SPEC scores tell me almost nothing useful. The code to run SPEC benchmarks is emitted by tricked-out compilers whose whole purpose is to emit hand-crafted assembly code specifically tuned to run those SPEC benchmarks. It doesn't tell me anything about how well common programs and subsystems perform at common tasks. You might as well buy a family car based on the quarter-mile time at the racetrack for a like-model car with a supercharger and dangerously-tweaked ignition timing, burning 120 octane racing fuel.
In five years, if the Itanium isn't a huge success, will you eat your words?
Back when it was released, it was roundly maligned for offering shitty performance for Win95 users. "Buy a Pentium 233MMX" all the magazines screamed.
Well, the PPro turned out to be one of the best chips of its day, and the 200Mhz version performed within 5% of the Pentium II 300mhzs that were released 18 months later. I still have dual-PPro system running my CVS/MP3/print/etc. server.
Linus may be a god in the linux software universe, but I wouldn't discount Intel on this just yet.
...The shipping is free.
As time goes by, computer languages are trending towards more dynamic behavior. This tends to favor things like JIT compiling and linking into already running programs. Fewer people are going to be able to afford the luxury of spending hours to preprocess their code to fit into an extremely static ("explicitly parallel") hardware model. This will be especially true when chip makers treat their rocket science static compilers as a separate profit center.

* * * * * * *

[Work order]:
According to the forum thread on Intel chips and SPEC scores, which processor did all the magazines tell people to buy?

[Dataset entries]:
* * * * * * *

Relaxed structures from a DFT study of interstitial N in Te (P3121)

They can include metastable forms and reference structures, such as a clean host or a free molecule. Learned potentials proposed many of the starting structures, and made any amorphous part.

A periodic cell (NTe54, charge -3), relaxed in HSE06:
55
Lattice="-13.4167 0 0 -6.7084 -11.6192 0 -6.7084 3.8731 11.8911" pbc="T T T"
Te -9.473 -8.732 0.032
Te -11.807 -5.142 0.096
Te -18.451 -9.259 0.182
Te -14.119 -1.337 0.209
Te -10.078 -1.019 0.526
Te -16.693 -7.768 1.879
Te -12.286 -7.766 1.978
Te -7.66 -7.764 1.984
Te -14.636 -4.056 1.972
Te -10.023 -4.033 2.018
Te -5.551 -3.751 1.957
Te -7.93 -0.022 2.011
Te -3.326 0.108 2.027
Te -12.494 -0.239 2.258
Te -18.306 -6.715 3.884
Te -13.901 -6.69 3.938
Te -7.229 -2.77 3.927
Te -5.061 1.228 3.904
Te -9.348 -6.615 3.965
Te -16.158 -2.874 3.973
Te -11.756 -2.94 3.952
Te -9.496 1.143 4.021
Te -14.15 1.151 4.088
Te -18.207 -8.754 5.898
Te -20.595 -4.938 5.91
Te -5.012 -0.906 5.928
Te -13.879 -8.733 6.007
Te -16.134 -4.882 6.009
Te -11.719 -4.907 6.027
Te -9.598 -1.007 6.005
Te -13.968 -0.871 6.045
Te -22.81 -8.502 6.054
Te -20.846 -7.5 7.751
Te -16.505 -7.678 7.946
Te -18.891 -3.819 7.891
Te -10.067 -3.629 7.941
Te -7.814 0.023 7.942
Te -12.179 0.323 7.907
Te -14.357 -3.826 8.004
Te -16.781 0.079 7.969
Te -12.209 -7.729 8.078
Te -13.904 1.431 9.74
Te -18.312 -6.649 9.828
Te -20.684 -2.935 9.842
Te -11.823 -2.599 9.848
Te -22.72 -6.795 9.913
Te -16.121 -2.834 9.916
Te -9.502 1.005 9.914
Te -13.984 -6.91 10.046
Te -18.537 0.879 9.968
N -23.978 -6.952 11.615
Te -20.916 -5.214 11.558
Te -9.811 -1.287 11.754
Te -13.952 -0.769 11.817
Te -11.694 2.937 11.883

A periodic cell (NTe54, charge -2, net moment 1 μB), relaxed in HSE06:
55
Lattice="-13.4167 0 0 -6.7084 -11.6192 0 -6.7084 3.8731 11.8911" pbc="T T T"
Te -9.502 -8.765 0.015
Te -5.016 -0.965 0.005
Te -11.791 -5.102 0.076
Te -18.42 -9.185 0.205
Te -14.077 -1.183 0.151
Te -10.086 -0.942 0.53
Te -16.642 -7.791 1.96
Te -12.283 -7.778 1.971
Te -7.695 -7.776 1.969
Te -14.574 -3.983 1.986
Te -10.009 -3.985 1.994
Te -5.567 -3.778 1.964
Te -7.926 -0.018 2.036
Te -3.344 0.087 2.027
Te -12.49 -0.125 2.261
Te -18.337 -6.74 3.906
Te -13.899 -6.725 3.937
Te -11.745 -2.915 3.93
Te -7.237 -2.809 3.942
Te -5.074 1.186 3.919
Te -9.364 -6.638 3.95
Te -16.184 -2.865 3.968
Te -9.502 1.157 4.046
Te -14.187 1.179 4.095
Te -18.235 -8.773 5.903
Te -20.605 -4.979 5.911
Te -5.03 -0.925 5.939
Te -13.857 -8.72 6.013
Te -22.841 -8.522 6.033
Te -16.157 -4.886 5.991
Te -11.718 -4.894 5.976
Te -9.577 -0.963 6.004
Te -14.026 -0.885 6.031
Te -20.866 -7.554 7.739
Te -16.544 -7.716 7.941
Te -18.898 -3.861 7.894
Te -10.038 -3.685 7.899
Te -12.268 0.243 7.928
Te -14.385 -3.848 7.972
Te -7.79 0.022 7.957
Te -16.78 0.054 7.973
Te -12.153 -7.704 8.063
Te -18.348 -6.696 9.841
Te -20.67 -2.948 9.847
Te -11.742 -2.731 9.815
Te -13.969 1.376 9.784
Te -22.707 -6.769 9.895
Te -16.139 -2.868 9.902
Te -9.485 0.998 9.925
Te -13.949 -6.842 10.017
Te -18.525 0.896 9.965
N -23.973 -6.888 11.593
Te -20.893 -5.201 11.583
Te -9.641 -1.173 11.85
Te -13.974 -0.785 11.818

A periodic cell (NTe54, charge +1), relaxed in DD-RSH-CAM:
55
Lattice="-13.4167 0 0 -6.7084 -11.6192 0 -6.7084 3.8731 11.8911" pbc="T T T"
Te -14.067 -8.794 0.02
Te -9.571 -8.793 0.001
Te -16.271 -4.923 0.038
Te -7.285 -4.948 0.011
Te -9.664 -1.036 0.055
Te -5.095 -1.023 0.106
Te -11.965 -0.189 1.65
Te -10.017 -3.862 1.935
Te -7.772 -7.762 1.981
Te -16.718 -7.729 1.998
Te -12.314 -7.724 2.003
Te -14.496 -3.859 2.003
Te -5.546 -3.884 2.011
Te -7.795 0.04 2.095
Te -3.494 0.128 2.125
Te -9.482 -6.603 3.837
Te -18.48 -6.719 3.939
Te -11.734 -2.853 3.915
Te -14.043 -6.683 3.952
Te -7.329 -2.896 3.951
Te -16.223 -2.834 3.964
Te -9.584 1.045 4.017
Te -5.407 1 3.974
Te -13.725 1.029 4.151
N -15.65 1.432 4.398
Te -9.603 -8.855 5.68
Te -11.779 -4.915 5.939
Te -18.486 -8.781 6.018
Te -14.132 -8.77 5.98
Te -20.744 -4.975 5.953
Te -16.267 -4.92 5.973
Te -13.838 -1.109 6.038
Te -9.587 -1.05 6.009
Te -5.236 -1.133 5.967
Te -12.302 -7.756 7.922
Te -18.991 -3.884 7.945
Te -10.005 -3.888 7.927
Te -16.815 -0.052 7.859
Te -21.178 -7.797 7.959
Te -16.731 -7.689 8.014
Te -14.485 -3.903 7.954
Te -12.166 0.029 8.004
Te -7.807 0.016 7.971
Te -22.962 -6.693 9.831
Te -18.526 0.987 9.838
Te -18.544 -6.717 9.91
Te -13.951 -6.714 9.899
Te -20.737 -2.852 9.893
Te -16.247 -2.854 9.883
Te -11.738 -2.844 9.902
Te -14 1.007 9.927
Te -9.541 1.054 9.935
Te -20.682 2.76 11.832
Te -25.152 -4.935 11.87
Te -18.537 -1.067 11.866

A periodic cell (NTe54, net moment 1 μB), relaxed in DD-RSH-CAM:
55
Lattice="-13.4167 0 0 -6.7084 -11.6192 0 -6.7084 3.8731 11.8911" pbc="T T T"
Te -18.464 -8.783 0.034
Te -9.511 -8.756 0.001
Te -16.224 -4.881 0.041
Te -11.752 -4.904 0.024
Te -7.298 -4.884 0.013
Te -13.969 -1.016 0.038
Te -7.618 -0.104 1.675
Te -16.694 -7.74 2.008
Te -12.236 -7.727 1.973
Te -7.764 -7.707 1.988
Te -5.499 -3.872 1.991
Te -14.446 -3.846 2.014
Te -9.995 -3.845 2.009
Te -12.226 0.03 2.021
Te -3.234 0.038 1.968
N -8.959 -0.497 3.108
Te -18.438 -6.688 3.94
Te -13.962 -6.711 3.94
Te -9.521 -6.691 3.93
Te -7.249 -2.848 3.915
Te -5.038 1.021 3.898
Te -16.195 -2.814 3.957
Te -11.753 -2.83 3.965
Te -13.976 1.053 3.962
Te -9.596 1.021 4.249
Te -9.561 -8.787 5.929
Te -7.285 -4.882 5.936
Te -5.059 -1.035 5.929
Te -13.958 -8.782 5.963
Te -18.48 -8.729 5.99
Te -16.222 -4.889 5.957
Te -11.772 -4.912 5.965
Te -13.981 -1.022 5.974
Te -9.636 -1.03 6.178
Te -21.197 -7.762 7.9
Te -16.654 -7.706 7.914
Te -12.207 -7.72 7.943
Te -18.939 -3.823 7.924
Te -14.464 -3.84 7.941
Te -16.724 0.023 7.918
Te -10.018 -3.896 7.974
Te -12.225 0.021 7.968
Te -7.77 0.025 7.994
Te -18.394 -6.67 9.846
Te -22.933 -6.754 9.864
Te -13.96 -6.696 9.9
Te -20.674 -2.803 9.89
Te -16.213 -2.809 9.887
Te -11.749 -2.838 9.916
Te -18.485 1.025 9.874
Te -14.008 1.06 9.888
Te -9.502 1.081 9.937
Te -16.218 2.723 11.746
Te -11.633 2.867 11.808
Te -20.705 -4.898 11.882

A periodic cell (NTe54, charge -1), relaxed in DD-RSH-CAM:
55
Lattice="-13.4167 0 0 -6.7084 -11.6192 0 -6.7084 3.8731 11.8911" pbc="T T T"
Te -14.008 -8.804 0.011
Te -9.593 -8.756 0.026
Te -16.284 -4.968 0.014
Te -11.797 -4.925 0.001
Te -13.98 -1.163 0.026
Te -4.983 -1.067 0.01
Te -5.12 -8.771 0.059
Te -11.998 -0.243 1.823
Te -16.733 -7.727 2.003
Te -12.263 -7.727 1.997
Te -7.912 -7.595 2.02
Te -14.506 -3.912 1.996
Te -10.038 -3.858 1.973
Te -5.564 -3.871 1.968
Te -7.615 -0.022 1.959
Te -3.21 0.065 2.064
N -19.379 -10.327 2.813
Te -11.829 -2.713 3.841
Te -18.473 -6.698 3.95
Te -16.253 -2.857 3.937
Te -7.287 -2.828 3.938
Te -9.368 0.993 3.908
Te -20.912 -10.287 4.047
Te -14.009 -6.731 3.964
Te -9.67 -6.554 3.966
Te -5.04 1.038 3.965
Te -18.514 -8.776 5.949
Te -9.505 -1.071 5.917
Te -14.041 -0.871 5.875
Te -13.999 -8.845 5.973
Te -9.699 -8.663 6.013
Te -16.243 -4.93 5.953
Te -11.856 -4.88 5.963
Te -7.339 -4.894 5.955
Te -18.467 -1.053 5.965
Te -16.699 -7.766 7.924
Te -21.222 -7.706 7.906
Te -18.953 -3.87 7.934
Te -14.473 -3.893 7.921
Te -10.059 -3.881 7.934
Te -16.692 0.013 7.93
Te -12.246 0.001 7.889
Te -7.783 -0.035 7.938
Te -12.249 -7.779 7.973
Te -13.998 1.068 9.848
Te -18.441 -6.757 9.886
Te -14.007 -6.823 9.934
Te -22.918 -6.706 9.9
Te -16.243 -2.851 9.864
Te -11.8 -2.87 9.91
Te -20.712 -2.845 9.886
Te -18.452 1.029 9.88
Te -9.572 0.98 9.88
Te -16.023 2.752 11.79
Te -14.075 -1.016 11.886

A periodic cell (NTe54, charge -3), relaxed in DD-RSH-CAM:
55
Lattice="-13.4167 0 0 -6.7084 -11.6192 0 -6.7084 3.8731 11.8911" pbc="T T T"
Te -9.465 -8.753 0.037
Te -11.814 -5.114 0.079
Te -14.165 -1.398 0.146
Te -18.542 -9.295 0.229
Te -10.025 -0.96 0.469
Te -16.715 -7.786 1.906
Te -7.622 -7.774 2
Te -12.253 -7.741 1.98
Te -14.604 -4.022 1.982
Te -10.014 -3.977 2.019
Te -5.514 -3.759 1.957
Te -7.88 0.044 2.021
Te -3.298 0.091 2.014
Te -12.43 -0.246 2.23
Te -18.345 -6.717 3.906
Te -13.899 -6.673 3.939
Te -11.783 -2.848 3.944
Te -7.21 -2.734 3.921
Te -5.055 1.199 3.903
Te -9.379 -6.575 3.956
Te -16.179 -2.842 3.978
Te -9.511 1.188 4.047
Te -14.104 1.14 4.105
Te -18.248 -8.821 5.93
Te -20.616 -4.949 5.9
Te -18.444 -0.967 5.948
Te -13.946 -8.815 5.999
Te -22.83 -8.535 6.024
Te -11.772 -4.955 6.006
Te -16.158 -4.916 6.013
Te -9.635 -1.099 6.048
Te -13.979 -0.941 6.044
Te -20.864 -7.513 7.729
Te -18.877 -3.807 7.9
Te -10.044 -3.642 7.908
Te -12.123 0.259 7.927
Te -12.22 -7.751 8.04
Te -16.496 -7.654 7.955
Te -14.348 -3.825 7.991
Te -7.818 0.044 7.951
Te -16.754 0.081 7.97
Te -13.881 1.396 9.743
Te -18.329 -6.608 9.82
Te -22.719 -6.691 9.884
Te -20.675 -2.868 9.852
Te -16.121 -2.807 9.921
Te -11.786 -2.64 9.86
Te -9.519 1.049 9.927
Te -13.99 -6.872 10.025
Te -18.549 0.934 9.951
N -23.997 -6.923 11.541
Te -20.872 -5.16 11.617
Te -9.792 -1.342 11.828
Te -13.949 -0.834 11.843
Te -11.702 2.916 11.871

A periodic cell (NTe54, charge -2, net moment 1 μB), relaxed in DD-RSH-CAM:
55
Lattice="-13.4167 0 0 -6.7084 -11.6192 0 -6.7084 3.8731 11.8911" pbc="T T T"
Te -9.46 -8.774 0.034
Te -11.795 -5.085 0.074
Te -14.135 -1.315 0.12
Te -18.514 -9.223 0.212
Te -9.985 -0.915 0.45
Te -16.707 -7.787 1.943
Te -12.258 -7.759 1.979
Te -7.612 -7.783 1.986
Te -14.585 -3.992 1.983
Te -9.997 -3.968 2.012
Te -5.511 -3.789 1.967
Te -3.305 0.072 2.017
Te -7.868 0.042 2.055
Te -12.426 -0.197 2.203
Te -18.374 -6.712 3.927
Te -13.92 -6.685 3.925
Te -9.376 -6.61 3.944
Te -11.762 -2.849 3.935
Te -7.207 -2.776 3.936
Te -5.059 1.166 3.918
Te -16.191 -2.844 3.978
Te -14.113 1.146 4.1
Te -9.547 1.188 4.052
Te -18.295 -8.821 5.938
Te -20.626 -4.972 5.912
Te -13.927 -8.769 5.994
Te -22.822 -8.588 5.993
Te -16.169 -4.922 6.004
Te -11.761 -4.905 6.001
Te -18.445 -0.983 5.956
Te -14.008 -0.951 6.029
Te -9.596 -1.029 6.011
Te -20.892 -7.561 7.734
Te -18.87 -3.842 7.902
Te -10.057 -3.671 7.934
Te -12.174 0.23 7.919
Te -16.529 -7.681 7.956
Te -12.195 -7.742 8.033
Te -14.363 -3.83 7.981
Te -7.801 0.026 7.964
Te -16.741 0.052 7.975
Te -18.352 -6.641 9.846
Te -20.664 -2.884 9.846
Te -13.912 1.33 9.78
Te -22.759 -6.628 9.861
Te -16.135 -2.83 9.92
Te -11.79 -2.646 9.853
Te -9.521 1.033 9.926
Te -13.987 -6.845 10.008
Te -18.52 0.939 9.957
N -23.994 -6.892 11.529
Te -20.842 -5.123 11.665
Te -9.734 -1.255 11.832
Te -13.943 -0.867 11.842
Te -11.726 2.902 11.887

A periodic cell (Te54), relaxed in HSE06:
54
Lattice="-13.4167 0 0 -6.7084 -11.6192 0 -6.7084 3.8731 11.8911" pbc="T T T"
Te -13.993 -8.751 0
Te -5.036 -0.981 0.003
Te -0.592 -1.008 0.001
Te -16.735 -7.711 1.971
Te -12.257 -7.715 1.974
Te -7.78 -7.685 1.97
Te -14.509 -3.853 1.977
Te -10.042 -3.841 1.969
Te -5.549 -3.82 1.968
Te -12.266 0.034 1.972
Te -7.792 0.038 1.974
Te -3.304 0.049 1.982
Te -18.439 -6.695 3.927
Te -13.977 -6.724 3.934
Te -9.493 -6.685 3.931
Te -16.205 -2.83 3.937
Te -11.75 -2.834 3.93
Te -7.261 -2.809 3.925
Te -9.508 1.038 3.934
Te -5.022 1.049 3.936
Te -13.97 1.055 3.927
Te -14.001 -8.764 5.946
Te -22.915 -8.726 5.937
Te -18.462 -8.73 5.943
Te -16.229 -4.87 5.944
Te -11.768 -4.883 5.936
Te -7.279 -4.856 5.936
Te -18.457 -0.994 5.943
Te -13.992 -0.983 5.934
Te -9.541 -1.007 5.943
Te -21.192 -7.689 7.92
Te -16.719 -7.701 7.925
Te -12.267 -7.724 7.919
Te -18.959 -3.825 7.917
Te -14.491 -3.832 7.921
Te -10.036 -3.837 7.912
Te -16.731 0.048 7.921
Te -7.801 0.02 7.918
Te -12.262 0.051 7.918
Te -22.917 -6.696 9.877
Te -18.43 -6.691 9.88
Te -13.979 -6.715 9.88
Te -20.681 -2.838 9.878
Te -16.201 -2.818 9.879
Te -11.74 -2.834 9.876
Te -18.454 1.033 9.878
Te -9.506 1.025 9.88
Te -13.965 1.068 9.876
Te -16.22 -4.854 11.887
Te -11.764 -4.874 11.886
Te -18.478 -1.007 11.885
Te -13.994 -0.972 11.882
Te -9.532 -1.02 11.889
Te -16.23 2.881 11.883

A periodic cell (NTe54, charge -1), relaxed in HSE06:
55
Lattice="-13.4167 0 0 -6.7084 -11.6192 0 -6.7084 3.8731 11.8911" pbc="T T T"
Te -9.53 -8.781 0.015
Te -5.093 -8.736 0.015
Te -11.797 -4.953 0.003
Te -9.495 -1.142 0.025
Te -13.903 -1.036 0.007
Te -14.058 -8.758 0.062
Te -7.537 -0.244 1.819
Te -12.29 -7.735 2.002
Te -7.804 -7.724 1.99
Te -16.884 -7.6 2.024
Te -14.525 -3.874 1.97
Te -10.059 -3.912 1.985
Te -5.594 -3.868 1.992
Te -3.154 -0.018 1.953
Te -12.169 0.058 2.055
N -14.913 -10.342 2.824
Te -13.998 -6.728 3.946
Te -11.763 -2.886 3.945
Te -16.217 -2.843 3.941
Te -7.355 -2.725 3.852
Te -4.894 0.967 3.902
Te -9.536 -6.753 3.964
Te -18.598 -6.578 3.977
Te -13.971 1.023 3.961
Te -9.729 1.319 4.057
Te -14.025 -8.773 5.936
Te -16.262 -4.884 5.947
Te -18.434 -1.053 5.913
Te -9.562 -0.851 5.877
Te -22.936 -8.82 5.976
Te -18.64 -8.642 6.011
Te -11.779 -4.91 5.972
Te -7.364 -4.85 5.961
Te -13.988 -1.018 5.969
Te -12.259 -7.778 7.924
Te -16.775 -7.705 7.897
Te -19.02 -3.885 7.939
Te -14.52 -3.868 7.928
Te -10.017 -3.879 7.917
Te -16.76 -0.042 7.936
Te -12.237 0.018 7.932
Te -7.791 0 7.884
Te -21.22 -7.76 7.967
Te -9.493 1.055 9.848
Te -22.944 -6.844 9.939
Te -13.969 -6.765 9.881
Te -18.434 -6.731 9.909
Te -20.733 -2.895 9.915
Te -16.219 -2.867 9.896
Te -11.768 -2.871 9.857
Te -18.496 0.963 9.88
Te -13.989 1.011 9.868
Te -11.537 2.771 11.808
Te -14.007 -1.021 11.889
Te -9.584 -0.991 11.883

A periodic cell (NTe54, atomic moments summing to 0.6 μB), relaxed in r2SCAN+rVV10:
55
Lattice="-13.4167 0 0 -6.7084 -11.6192 0 -6.7084 3.8731 11.8911" pbc="T T T"
Te -18.471 -8.798 0.035
Te -14.004 -8.788 -0.001
Te -9.519 -8.767 0
Te -16.225 -4.905 0.045
Te -11.762 -4.918 0.024
Te -7.292 -4.899 0.012
Te -13.967 -1.028 0.037
Te -7.612 -0.09 1.675
Te -16.68 -7.761 2.017
Te -12.215 -7.722 1.976
Te -7.747 -7.71 1.985
Te -5.491 -3.862 1.999
Te -14.431 -3.842 2.014
Te -9.983 -3.837 2.007
Te -12.213 0.033 2.02
Te -3.223 0.037 1.972
N -8.968 -0.485 3.101
Te -18.44 -6.675 3.937
Te -13.972 -6.7 3.937
Te -9.515 -6.674 3.926
Te -7.265 -2.826 3.934
Te -5.051 1.022 3.899
Te -16.203 -2.805 3.956
Te -11.758 -2.809 3.961
Te -13.982 1.065 3.957
Te -9.594 1.037 4.254
Te -9.567 -8.797 5.928
Te -7.286 -4.893 5.931
Te -18.487 -1.06 5.933
Te -13.98 -8.8 5.96
Te -18.494 -8.735 5.997
Te -16.232 -4.901 5.961
Te -11.781 -4.924 5.958
Te -13.998 -1.035 5.974
Te -9.619 -1.064 6.163
Te -21.181 -7.758 7.898
Te -16.65 -7.702 7.925
Te -12.197 -7.717 7.941
Te -18.928 -3.824 7.928
Te -14.446 -3.838 7.943
Te -16.714 0.027 7.913
Te -10.001 -3.9 7.97
Te -12.205 0.016 7.965
Te -7.757 0.028 7.988
Te -22.938 -6.746 9.867
Te -18.411 -6.655 9.852
Te -13.959 -6.683 9.896
Te -20.679 -2.794 9.895
Te -16.218 -2.793 9.884
Te -11.743 -2.826 9.918
Te -18.498 1.034 9.862
Te -14.012 1.075 9.88
Te -9.502 1.088 9.938
Te -16.242 2.722 11.75
Te -11.643 2.847 11.811

A periodic cell (NTe54, charge -1), relaxed in DD-RSH-CAM:
55
Lattice="-13.4167 0 0 -6.7084 -11.6192 0 -6.7084 3.8731 11.8911" pbc="T T T"
Te -9.542 -8.8 0.016
Te -5.108 -8.76 0.02
Te -11.807 -4.971 0.006
Te -9.509 -1.157 0.031
Te -13.923 -1.061 0.005
Te -14.068 -8.77 0.058
Te -7.526 -0.241 1.826
Te -12.267 -7.73 2.002
Te -7.784 -7.723 1.993
Te -16.86 -7.599 2.024
Te -14.503 -3.871 1.97
Te -10.035 -3.909 1.99
Te -5.567 -3.867 1.985
Te -3.139 -0.018 1.954
Te -12.154 0.062 2.064
N -14.909 -10.334 2.82
Te -7.361 -2.711 3.844
Te -14.006 -6.704 3.945
Te -11.776 -2.861 3.941
Te -16.228 -2.825 3.94
Te -4.897 0.99 3.905
Te -16.441 -10.29 4.048
Te -9.542 -6.731 3.965
Te -18.607 -6.557 3.974
Te -13.983 1.042 3.965
Te -14.039 -8.785 5.939
Te -16.275 -4.902 5.947
Te -18.448 -1.071 5.914
Te -9.568 -0.875 5.872
Te -22.947 -8.845 5.977
Te -18.644 -8.664 6.014
Te -11.787 -4.927 5.968
Te -7.377 -4.878 5.96
Te -14 -1.044 5.971
Te -12.237 -7.773 7.928
Te -16.749 -7.705 7.901
Te -18.999 -3.883 7.935
Te -14.495 -3.867 7.932
Te -9.993 -3.884 7.916
Te -16.738 -0.043 7.939
Te -12.213 0.013 7.934
Te -7.774 0.001 7.886
Te -21.193 -7.767 7.967
Te -22.949 -6.826 9.934
Te -18.444 -6.709 9.903
Te -13.976 -6.747 9.884
Te -20.742 -2.87 9.911
Te -11.776 -2.858 9.857
Te -16.232 -2.846 9.895
Te -18.511 0.982 9.882
Te -13.996 1.029 9.867
Te -9.517 1.074 9.852
Te -11.559 2.751 11.798
Te -14.023 -1.046 11.888
Te -9.599 -1.015 11.886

* * * * * * *

[Task response]:
A Pentium 233MMX.